When the crowd arrived at the house, police, still pointing long guns at the women and children on the porch, backed off and left. Someone shouted out, "Go to the alley". Visible through a chain link fence was a huge police presence in the alley behind the house. A young Revolution Club member was agitating, "Get out your cell phones, let the press know what is going on here, come into the alley. This system is totally worthless! Look at what they do to us!" People poured into the alley through a hole in the chain link fence.

A Chicago policeman terrorizing mourners at a memorial for Baby Dill. Shirt says "Police Brutality 10 April 10". Photo

There were a mass of police in the alley. Youth told us that 2 cops who were dressed in green fatigues ride through the ally and harass them often and are part of the XRT (Special Response Team). There were uniformed police in and out of their vehicles. To top it off there was an officer brandishing an assault rifle wearing a purple t-shirt which said, "Police Brutality, 10 April 10". (See photo) Many people were out on their porches watching the scene from the several story apartment building on the other side of the alley. Family members and others were enraged at the police, yelling and screaming at them.
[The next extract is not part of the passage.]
{"compound": "VTiCa2N4", "space_group": "P21/m", "method": "ML-r2SCAN", "formation energy from the elements [eV/atom]": -1.46}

Revolution Club members were agitating and also passing out their flier "Stop Killing Each Other, Start Fighting the System" to people. A club member saw one youth starting to crumple up the flier and challenged them, making a point to distinguish what we were saying from the general "stop the violence movement." She talked about how the powers that be fear young Black people. How in the 60's the Panthers put revolution on the agenda and around the world the image of a young Black person was that of a revolutionary and how their system was shaken to its foundations but we weren't successful in making revolution. The rulers never want to see that happen again and have been working overtime to make sure of that by criminalizing Black youth. As she was speaking the youth began uncrumpling and reading the flier.

One member attempted to pass the flier to people watching from the building across the alley. The police blocking the gate tried to stop her but she would not leave. In defiance, a young man from the building came out of the gate and took a stack of fliers.

As the crowd got louder and louder, the scene got more intense. A large number of people, and especially young women, were expressing outrage at the police, screaming and yelling. Revolution Club members were agitating in the midst of all this, about the role of the police and need for people to get with the revolution. As it got more and more tense, the police began to slowly withdraw from the alley.

When all the police were gone, the crowd returned to the vigil and the balloons were released for Dillian. Many people got materials from the Revolution Club—papers, palm cards, our flier and one young woman got the RNL shirt. Everyone we met there is being invited to an open meeting of the Revolution Club Sunday.